As this is an art trail that tells a story, the trail itself must be designed as carefully as any one of the 6 artworks. In essence, the trail is the mother artwork that makes sense of the other 6.

Important things to consider are the vistas the trail affords between artworks, as well as the approach to and leave-taking from each artwork. How the land rises and falls, how the view opens out and closes in, whether an artwork reveals itself as a corner is turned or is visible far in the distance - all this must be orchestrated to help tell each chapter of the story. Ideally, integration of landscape, trail and artworks would by itself lead people through the story. In practice, this will need support in the form of signposting and by interpretation panels at each location. But the ideal remains: it is the job of the trail above all the other artworks to articulate the landscape.

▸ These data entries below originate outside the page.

Relaxed structures from a DFT study of S on O's site next to a vacancy of O in SiO2 (P3221)

They can include metastable forms and reference structures, such as a clean host or a free molecule. Learned potentials proposed many of the starting structures, and made any amorphous part.

A periodic cell (O94SSi48), relaxed in HSE06:
143
Lattice="-12.2981 4.2602 0 -2.4596 -12.7805 0 7.3788 4.2602 10.8321" pbc="T T T"
Si -6.123 -10.542 0.016
Si -8.526 -6.269 0.01
Si -3.637 -6.253 0.008
O -11.946 -5.993 0.607
O -2.183 -5.998 0.647
O -9.556 -1.797 0.634
O -4.64 -1.744 0.602
O -7.126 2.574 0.639
O -7.07 -6.031 0.651
O -12.025 2.379 0.679
O -4.744 -10.336 0.815
O -2.199 -2.605 1.072
O -12.029 -2.511 1.131
O -4.728 1.727 1.107
O -9.541 1.758 1.095
O -4.619 -6.775 1.174
O -9.522 -6.745 1.185
O -7.088 -2.486 1.158
S -2.122 -11.714 1.323
Si -3.592 -2.172 1.746
Si -10.987 -6.508 1.807
Si -6.065 -6.499 1.821
Si -1.175 -6.523 1.794
Si -8.549 -2.274 1.798
Si -10.966 1.938 1.81
Si -6.145 2.027 1.793
Si -3.894 -10.895 2.079
O -1.705 -7.909 2.422
O -6.688 0.66 2.439
O -11.498 -7.889 2.458
O -6.586 -7.854 2.515
O -9.048 -3.658 2.451
O -11.425 0.535 2.451
O -4.135 -3.442 2.561
O -3.351 -0.892 2.69
O -5.956 -5.33 2.923
O -6.003 3.139 2.949
O -10.941 -5.385 2.964
O -1.074 -5.411 2.961
O -8.5 -1.155 2.956
O 1.453 -1.228 2.994
O -3.624 -9.631 3.055
Si -2.498 0.242 3.459
Si -7.547 -8.51 3.631
Si -2.605 -8.518 3.614
Si -9.993 -4.258 3.612
Si -0.124 -4.274 3.594
Si -5.065 -4.196 3.631
Si -7.584 -0.003 3.602
Si -9.953 4.229 3.615
O -10.911 -3.099 4.248
O -1.024 -3.062 4.154
O -8.504 -7.386 4.267
O -3.487 -7.345 4.266
O -6.065 -3.139 4.312
O -8.535 1.103 4.274
O -3.568 1.128 4.293
O 1.404 1.068 4.32
O -1.502 -0.507 4.514
O -1.637 -9.172 4.724
O -6.626 -0.617 4.744
O -9.078 -4.886 4.781
O 0.748 -4.883 4.805
O -4.115 -4.849 4.758
O -8.986 3.626 4.761
O -4.187 3.628 4.806
Si -1.102 -1.888 5.258
Si -8.556 -6.265 5.424
Si 1.292 -6.263 5.426
Si -3.591 -6.222 5.411
Si -6.12 -1.981 5.429
Si -8.546 2.231 5.426
Si 1.316 2.243 5.418
Si -3.641 2.254 5.442
O -7.088 -6.031 6.04
O 0.315 -1.707 6.004
O -2.15 -5.973 6.081
O -9.564 -1.753 6.094
O -4.665 -1.722 6.053
O -7.081 2.4 6.067
O -2.182 2.513 6.069
O 2.76 2.501 6.078
O -2.168 -2.327 6.383
O -4.612 -6.741 6.544
O 0.292 -6.787 6.575
O -7.108 -2.456 6.605
O 2.737 -2.479 6.593
O -4.617 1.718 6.606
O 0.286 1.797 6.575
O -7.082 6.022 6.599
Si -3.581 -2.221 7.132
Si -6.062 -6.498 7.191
Si -1.154 -6.518 7.224
Si 1.268 -2.226 7.198
Si -6.075 1.952 7.241
Si -1.167 2.023 7.222
Si 3.759 1.999 7.238
Si -8.56 -2.248 7.254
O -3.991 -3.663 7.744
O -1.685 -7.906 7.841
O 0.733 -3.602 7.845
O 3.251 -7.903 7.89
O -6.572 0.59 7.943
O -1.664 0.636 7.866
O 3.236 0.621 7.884
O -4.092 4.903 7.86
O -5.968 -5.331 8.304
O -3.497 -1.163 8.346
O -5.992 3.121 8.345
O -1.062 -5.422 8.402
O 3.802 -5.396 8.421
O 1.333 -1.114 8.365
O -1.112 3.142 8.381
O 3.831 3.12 8.394
Si -4.98 -4.208 8.902
Si 2.322 -8.539 9.045
Si -0.141 -4.261 9.029
Si -2.59 -0.016 9.013
Si 2.277 0.007 9.027
Si -5.04 4.245 8.986
Si -0.164 4.279 9.008
Si -7.553 -0.01 9.075
O -5.836 -2.958 9.45
O -5.984 5.383 9.61
O -1.074 5.453 9.621
O 1.401 -7.395 9.696
O -1.085 -3.147 9.701
O 3.819 -3.104 9.676
O -3.552 1.097 9.667
O 1.341 1.155 9.656
O -4.148 -4.837 10.133
O -4.122 3.608 10.148
O 0.82 -4.888 10.168
O -1.656 -0.637 10.173
O 3.186 -0.624 10.202
O 5.709 3.59 10.192
O 0.748 3.655 10.181
O -6.683 -0.642 10.286
Si -6.002 -2.019 10.756
Si -3.628 2.229 10.813
Si 6.223 2.192 10.804
Si 1.277 2.274 10.816
Si -1.172 6.563 10.783

A periodic cell (O94SSi48, charge +1, net moment 1 μB), relaxed in HSE06:
143
Lattice="-12.2981 4.2602 0 -2.4596 -12.7805 0 7.3788 4.2602 10.8321" pbc="T T T"
Si -6.093 -10.557 0.02
Si -3.554 -6.299 0.005
Si -1.154 -1.968 0.011
Si -5.988 -1.951 0.149
O -2.066 -6.206 0.587
O -12.014 -6.008 0.608
O -7.071 -6.037 0.635
O -7.079 2.413 0.608
O -11.975 2.638 0.559
O -4.63 -10.344 0.653
O -9.479 -1.693 0.656
O -4.577 -1.633 0.859
O -11.9 -2.661 0.974
O -2.16 -11.05 1.144
O -9.554 1.737 1.133
O -9.554 -6.666 1.159
O -4.593 -6.739 1.155
O -2.1 -2.474 1.223
O -4.627 1.713 1.184
O -7.045 -2.462 1.252
Si -1.03 -6.707 1.7
Si -11.019 2.039 1.714
Si -3.603 -10.798 1.805
Si -11.023 -6.483 1.788
Si -6.048 -6.503 1.798
Si -8.52 -2.219 1.848
Si -6.085 1.989 1.808
Si -3.525 -2.225 1.933
O 0.627 -3.611 2.198
O -1.549 -8.064 2.39
O -11.514 -7.888 2.401
O -9.077 -3.612 2.433
O -6.567 -7.871 2.468
O -4.06 -3.626 2.512
O -6.617 0.65 2.523
O -1.635 0.618 2.51
O -3.532 -9.663 2.95
O -0.948 -5.601 2.866
O -10.975 -5.363 2.948
O -5.976 -5.364 2.936
O 1.387 -1.172 2.935
O -6.013 3.166 2.91
O -8.492 -1.113 3.017
O -3.364 -1.201 3.178
Si -0.402 -4.159 3.331
Si -7.556 -8.478 3.586
Si -2.551 -8.543 3.562
Si -5.037 -4.258 3.63
Si -10.033 -4.219 3.583
Si -9.983 4.25 3.553
Si -7.555 0.021 3.672
Si -2.554 0.077 3.706
O -8.507 -7.335 4.201
O -3.445 -7.347 4.159
O -10.974 -3.043 4.176
O 1.369 1.138 4.175
O -5.977 -3.12 4.271
O -8.483 1.145 4.347
O -3.561 1.205 4.257
O -9.062 3.666 4.737
O -1.683 -9.157 4.779
O -4.124 -4.903 4.793
O -9.13 -4.849 4.765
O -6.619 -0.63 4.812
O -4.2 3.684 4.787
O -1.592 -0.311 4.965
S 0.687 -4.325 5.122
Si -3.608 -6.309 5.386
Si -8.578 -6.233 5.38
Si -6.097 -2.014 5.432
Si 1.311 2.226 5.353
Si -3.694 2.307 5.427
Si 1.266 -6.321 5.455
Si -8.571 2.313 5.452
O -7.113 -6.009 6.009
O -2.196 -6.088 6.118
O -9.552 -1.916 6.068
O -4.646 -1.744 6.092
O 2.724 2.433 6.067
O -7.123 2.567 6.106
O -2.252 2.527 6.151
Si -1.235 -0.94 6.369
O -4.674 -6.867 6.463
O 0.281 -1.363 6.473
O 0.245 1.676 6.458
O 0.266 -6.957 6.558
O -7.071 -2.54 6.601
O 2.709 -2.361 6.634
O -4.682 1.764 6.571
O -7.097 6.029 6.554
O -2.173 -2.152 6.806
Si -6.098 -6.54 7.144
Si -1.156 -6.604 7.233
Si -8.532 -2.321 7.24
Si -6.125 2.025 7.246
Si -1.145 1.994 7.158
Si 3.758 1.991 7.223
Si -3.717 -2.187 7.311
Si 1.346 -2.143 7.439
O -1.637 0.35 7.58
O -4.184 4.891 7.835
O -1.713 -7.973 7.891
O -9.014 -3.688 7.927
O -4.091 -3.616 7.899
O -6.637 0.634 7.864
O 3.274 0.618 7.912
O 0.793 -3.54 7.993
O -5.961 -5.407 8.283
O 3.796 -5.407 8.344
O -0.996 -5.456 8.356
O -6.007 3.116 8.426
O 3.801 3.13 8.36
O -3.743 -1.042 8.471
O -0.976 2.899 8.459
O 1.51 -1.149 8.689
Si 2.271 -8.526 9.036
Si -5.053 -4.305 9.009
Si -7.572 -0.016 9.007
Si -2.615 -0.047 9.003
Si -5.076 4.281 9.031
Si -0.143 -4.293 9.067
Si -0.122 4.161 9.077
Si 2.47 0.041 9.183
O -3.25 1.316 9.491
O 1.333 -7.373 9.649
O -5.986 -3.176 9.673
O -1.14 -3.207 9.725
O 3.785 -3.14 9.655
O -1.124 5.263 9.68
O -5.998 5.413 9.703
O 1.559 1.18 9.847
O -4.108 -4.976 10.122
O -6.633 -0.668 10.146
O -1.6 -0.674 10.052
O 0.775 -4.899 10.242
O 5.605 3.635 10.232
O -4.101 3.668 10.168
O 3.476 -0.569 10.276
O 0.836 3.636 10.255
Si -6.089 -2.032 10.806
Si -1.139 -2.035 10.827
Si -3.508 2.306 10.767
Si -1.156 6.433 10.8

A periodic cell (O94SSi48, charge +2), relaxed in HSE06:
143
Lattice="-12.2981 4.2602 0 -2.4596 -12.7805 0 7.3788 4.2602 10.8321" pbc="T T T"
Si -6.073 -10.493 0.021
Si -13.411 -6.278 0.026
Si -3.679 -6.306 0.025
Si -8.535 -6.227 0.046
O -11.794 2.77 0.446
O -4.607 -10.242 0.626
O -2.182 -6.113 0.589
O -9.559 -1.768 0.631
O -4.691 -1.707 0.63
O -6.991 2.456 0.609
O -11.985 -6.035 0.72
O -7.074 -5.992 0.682
O -2.17 -11.051 1.131
S -2.014 -2.96 1.086
O -12 -2.546 1.137
O -9.51 -6.735 1.225
O -4.636 -6.733 1.244
O -7.124 -2.505 1.169
O -4.569 1.721 1.183
O -9.45 1.831 1.165
Si -1.161 -6.565 1.748
Si -10.913 2.167 1.691
Si -3.61 -10.764 1.788
Si -8.579 -2.234 1.818
Si -6.038 1.949 1.809
Si -10.964 -6.52 1.869
Si -6.114 -6.543 1.854
Si -3.864 -2.215 1.889
O 0.679 -3.456 2.22
O -6.639 -7.945 2.438
O -6.567 0.568 2.446
O -1.717 0.63 2.396
O -11.458 -7.906 2.514
O -1.627 -7.891 2.504
O -9.137 -3.564 2.532
O -4.379 -3.594 2.488
O -1.104 -5.323 2.812
Si -0.785 -3.766 2.774
O 1.361 -1.066 2.914
O -3.512 -9.661 2.957
O -8.503 -1.098 2.952
O -3.587 -1.111 2.992
O -5.992 3.043 2.987
O -6.082 -5.482 3.076
O -10.893 -5.415 3.052
Si -7.525 -8.59 3.622
Si -2.596 -8.521 3.63
Si -7.541 0.008 3.604
Si -2.615 0.04 3.597
Si -9.991 4.286 3.636
Si -9.891 -4.35 3.702
Si -5.183 -4.314 3.696
O -1.174 -3.083 4.144
O -3.527 -7.363 4.245
O -3.569 1.143 4.241
O -8.455 1.17 4.231
O 1.348 1.164 4.239
O -8.481 -7.499 4.315
O -6.106 -3.195 4.38
O -8.825 -4.977 4.726
O -4.097 -4.863 4.746
O -10.767 -3.379 4.691
O -1.657 -0.594 4.726
O -1.686 -9.131 4.811
O -6.65 -0.651 4.787
O -9.133 3.627 4.827
O -4.106 3.619 4.782
Si -8.452 -6.365 5.446
Si -3.537 -6.231 5.389
Si -6.085 -1.997 5.448
Si -1.175 -1.992 5.356
Si -8.568 2.244 5.427
Si -3.627 2.231 5.43
Si 1.287 2.255 5.421
O -2.058 -5.991 5.99
O 0.295 -1.851 5.975
O 2.764 2.466 6.04
Si 1.683 -6.923 6.088
O -7.011 -6.161 6.124
O -4.632 -1.737 6.064
O -9.511 -1.481 6.071
O -2.167 2.428 6.063
O -7.122 2.493 6.084
O -2.177 -2.505 6.502
O -4.474 -6.695 6.607
O 2.733 -2.569 6.571
O -4.659 1.707 6.557
O 0.311 1.751 6.597
O -7.065 6.058 6.602
O -7.078 -2.475 6.656
O 0.322 -6.669 6.798
Si -5.936 -6.581 7.247
Si -3.606 -2.258 7.203
Si 1.271 -2.293 7.188
Si -8.489 -2.04 7.209
Si -6.095 1.998 7.218
Si -1.154 1.971 7.227
Si 3.751 1.953 7.197
Si -1.216 -6.459 7.275
O 2.743 -7.66 7.444
O -4.135 -3.648 7.816
O -3.841 4.739 7.832
O -1.723 -7.864 7.858
O 0.729 -3.648 7.87
O -1.635 0.586 7.889
O 3.257 0.604 7.897
O -6.654 0.653 7.924
O 1.337 -1.133 8.309
O 3.773 3.128 8.335
O -5.947 3.17 8.321
O -5.945 -5.445 8.412
O -1.198 -5.339 8.424
O -3.507 -1.167 8.382
O -1.117 3.117 8.36
O 3.874 -5.473 8.547
Si 2.195 -8.461 8.89
Si -4.908 4.232 8.921
Si -5.008 -4.265 9.02
Si -2.596 -0.009 9.035
Si 2.274 -0.035 9.013
Si -0.196 4.26 9.003
Si -0.202 -4.231 9.052
Si -7.505 0.009 9.129
O -5.709 5.579 9.355
O -3.55 1.153 9.623
O 1.381 -7.361 9.677
O 3.749 -3.205 9.74
O -5.94 -3.122 9.677
O -1.094 -3.073 9.707
O 1.356 1.11 9.679
O -1.11 5.404 9.665
O 5.867 3.776 9.822
O -4.034 -4.851 10.163
O 0.742 -4.889 10.186
O 3.19 -0.685 10.172
O -6.525 -0.609 10.239
O -1.702 -0.592 10.245
O -4.179 3.633 10.221
O 0.74 3.623 10.152
Si 6.556 2.464 10.455
Si -3.624 2.235 10.813
Si 1.224 2.245 10.809
Si -1.073 6.542 10.804

A periodic cell (O94SSi48, charge -2), relaxed in HSE06:
143
Lattice="-12.2981 4.2602 0 -2.4596 -12.7805 0 7.3788 4.2602 10.8321" pbc="T T T"
Si -8.537 -6.31 0.011
Si -8.547 2.281 0.04
Si -6.005 -10.651 0.107
O -12.023 -6.099 0.542
O -7.092 -5.985 0.646
O -12.203 2.648 0.574
O -2.167 -6.011 0.705
O -9.565 -1.712 0.657
O -4.714 -1.705 0.746
O -4.589 -10.252 0.771
O -7.133 2.396 0.8
O -4.638 -6.779 1.125
O -7.141 -2.547 1.091
O -2.245 -2.493 1.08
O -9.717 1.841 1.059
O -2.044 -11.059 1.169
O -9.543 -6.759 1.178
O -12.001 -2.489 1.156
O -4.608 1.827 1.293
Si -11.049 -6.513 1.732
Si -11.174 2.134 1.698
Si -3.491 -10.817 1.811
Si -6.081 -6.52 1.78
Si -1.14 -6.512 1.835
Si -8.557 -2.26 1.789
Si -3.638 -2.247 1.809
Si -6.066 2.001 1.93
O -6.63 -7.894 2.41
O -9.082 -3.632 2.435
O 0.656 -3.511 2.389
O -11.513 -7.883 2.454
O -1.645 -7.89 2.486
O -4.159 -3.632 2.451
O -1.597 0.585 2.454
O -6.515 0.616 2.615
O -10.966 -5.38 2.893
O -8.442 -1.132 2.927
O 1.277 -1.029 2.888
O -3.411 -9.734 3.018
O -5.998 -5.424 2.955
O -1.06 -5.397 2.989
O -3.497 -1.157 2.991
O -6.028 3.163 3.056
Si -7.487 -8.497 3.638
Si -2.553 -8.534 3.648
Si -10.025 -4.274 3.585
Si -5.094 -4.26 3.599
Si -0.128 -4.233 3.596
Si -2.548 -0.018 3.603
Si -10.021 4.288 3.581
Si -7.543 -0.031 3.675
O -10.962 -3.138 4.223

The route, which uses existing rights of way, begins and ends at Market Bosworth, the largest town in the area and revolves around an axis centred on the existing Bosworth Battlefield Heritage Centre on Ambion Hill. These two locations host the final two artworks, which bring the story up to our own time. The events of August the 22nd 1485 itself are told by artworks along the heart of the trail, which weaves its way through Sutton Cheney, the battlefield, Stoke Golding and Dadlington - all locations overlooked by the Heritage Centre.

Our trail aims to achieve two things: to lead people through the 6 artworks and to offer an enjoyable day out in the countryside. Both of these things need to be available to people of all ages and abilities, whether physical or mental, so the trail must have accessibility and flexibility built into it.

At present, the route covers 12 miles of undulating countryside with a total ascent of 225 metres. Some of this is on tarmac, but most is on country paths, parts of which will need improving to deal with waterlogged ground. Allowing for breaks, an experienced walker in good health could hope to complete the circuit in a day. In addition, there may be the option of a longer route taking in the location, according to the latest archaeology, where Richard is presumed to have died.


But not everyone will approach the trail in this fashion. Local people, of course, can take it in stages. Others will want alternatives to completing the route on foot. And, needless to say, those unable to walk must be catered for. To begin with, each of the artworks must be accessible by car, which means a parking solution for each location. This could perhaps be tackled in phases.

Then there is cycle hire. We envisage docking stations in key locations such as the Battlefield Heritage Centre. By bicycle, the circuit itself could be completed in about an hour and a half.We have discussed the feasibility of reinstating a canal ferry to link Stoke Golding, Sutton Cheney Wharf and Market Bosworth.

It should be simple to connect to the existing Battlefield Railway between Shenton and Market Bosworth. And there could be further options - horses, land trains, even golf carts perhaps. Our ambition is to create a trail with options at various points where people can exchange walking for other forms of transport.